I am here to try and tackle one of the age old arguments in baseball. Should all of Major League Baseball get a designated hitter (DH) or should every team have to put their pitcher in the batting order? Right now, the American League (AL) allows teams to use a designated hitter in place of their pitcher in the batting order. While the National League (NL) does not allow a DH, forcing pitchers to step up to the plate. Now, it does not make a lot of sense why different teams have different batting rules for their pitchers. The rule was implemented in a three year trial period for the American League in 1973 and they decided to keep the DH spot. The National League then held a vote to change to the same rule which was outvoted 5-4 against the DH spot with three teams abstaining from the vote. Since then, the American League has always kept the DH spot and the National League has never voted to incorporate it into their play. There likely will not be any changes to this rule any time soon, but it is always fun to speculate what would and would not make sense to do. There are three reasonable decisions that the MLB could make pertaining to the DH spot.
Allow all teams to use a DH.
If there were to be a rule change making National League teams eligible to use a designated hitter, there would surely be a rise in overall batting average in the NL like there has been in the AL since they adopted the rule.

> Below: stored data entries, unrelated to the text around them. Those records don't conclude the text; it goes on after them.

Calculations on Au(110) on InGaO₃(112̄0), fit 2 with r²SCAN+rVV10 (remark: this method failed a lab check: work of separation) yield a work of separation of 1.17 J/m².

Computed values

formula & symmetry & case & theory & computed VBM–CBM gap [eV] \\
\hline
SnSbF5 & P1 & on the lattice of GeSbF5 & HSEsol & 5.00 \\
We ran rev-vdW-DF2 on MoOCl3 adsorbed on the Si-terminated (10-11) surface of hexagonal MoSi2 (remark: some starts fell apart, so it may be short-lived) and found that its Mo-O bond length of the adsorbed species is 1.99 Å.
We ran rev-vdW-DF2 on MoHOF3 adsorbed on the Mo(110) surface (remark: some starts fell apart, so it may be short-lived) and found that its Mo-O bond length of the adsorbed species is 2.12 Å.
When MoOI on the Si-terminated (110) surface of Mo3Si is calculated with rev-vdW-DF2, the Mo-O bond length of the adsorbed species is 2.02 Å.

DFT results

| Crystal | Symmetry | Case | Functional | Remark | Surface formation energy [J/m2] |
|---|---|---|---|---|---|
| Ti$_6$Ga$_2$O | #225 | (111) facet, t$_{film}$ = 9.3 Å | SG4 | doubtful: it includes the strain energy of another functional's geometry | 2.45 |
| NbWMo | #12 | (001) facet, t$_{film}$ = 9.0 Å | PET-MAD-S 1.6 (machine-learned potential) | - | 3.15 |
| Ni3Au2In2 | R-3m | (0001) surface, 20.0 Å film | HSE06 | doubtful: it includes the strain energy of another functional's geometry | 1.05 |
| chalcopyrite AgInSe2 | I-42d | (110) surface, 10.7 Å film | SCAN | doubtful: it includes the strain energy of another functional's geometry | 0.34 |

However, gone would be the days of watching Madison Bumgarner and Jake Arrieta slug home runs just like any other guy playing the field. As much fun as it is to see your favorite pitcher show off his batting skills, this would be the most practical method for batting. Having a designated hitter bat in place of the pitcher makes sense because pitchers are signed based on their skills on the mound, not at the plate. This rule change would allow pitchers to focus on the skills that got them to the league in the first place, and would allow a player who can hit well but does not have a place in the field still get his chance to shine.
Force all teams to put their pitchers in the batting order.
My personal favorite. Having pitchers go up to bat is part of baseball. It involves a level of strategy that makes the game interesting. If a pitcher is coming up in the order late in the game, the manager is forced to decide whether to send him up or pinch hit and send a new pitcher out for the next inning. It also forces teams to be strategic when trying to score runs knowing the pitcher is coming up soon. Ultimately, I believe changing the rule to force pitchers to step up to the plate would lead to a new era of Madison Bumgarners and Jake Arrietas that have put in the extra effort to stand a chance when on the other side of a 96 mile per hour fastball. Guys who have worked hard to master their work on the mound and at the plate would become more valuable for organizations, and fans would get the excitement of watching a pitcher swing away. Lastly, forcing pitchers into the batting order would send baseball back to the original pastime. Baseball would go back to the way it was when legends like Babe Ruth and Joe DiMaggio were playing it. Baseball would be historic once again.
Leave the rule as is.
This option is the most likely, and the most boring. Leaving the rule as is just continues the lopsided hitting in the AL and NL. The two leagues should play by the same rules. If the AL continues to use a designated hitter while the NL pitchers hit, then the game will seem off just a little bit. Until the two sides find a middle ground there will continue to be a debate about which side is right. Even after the decision is made, the side that loses the argument will fight to get the rule changed back. I imagine there is more support from the NL in favor of the DH spot, but there are enough teams that would disagree, leaving no actions to be taken on this rule change.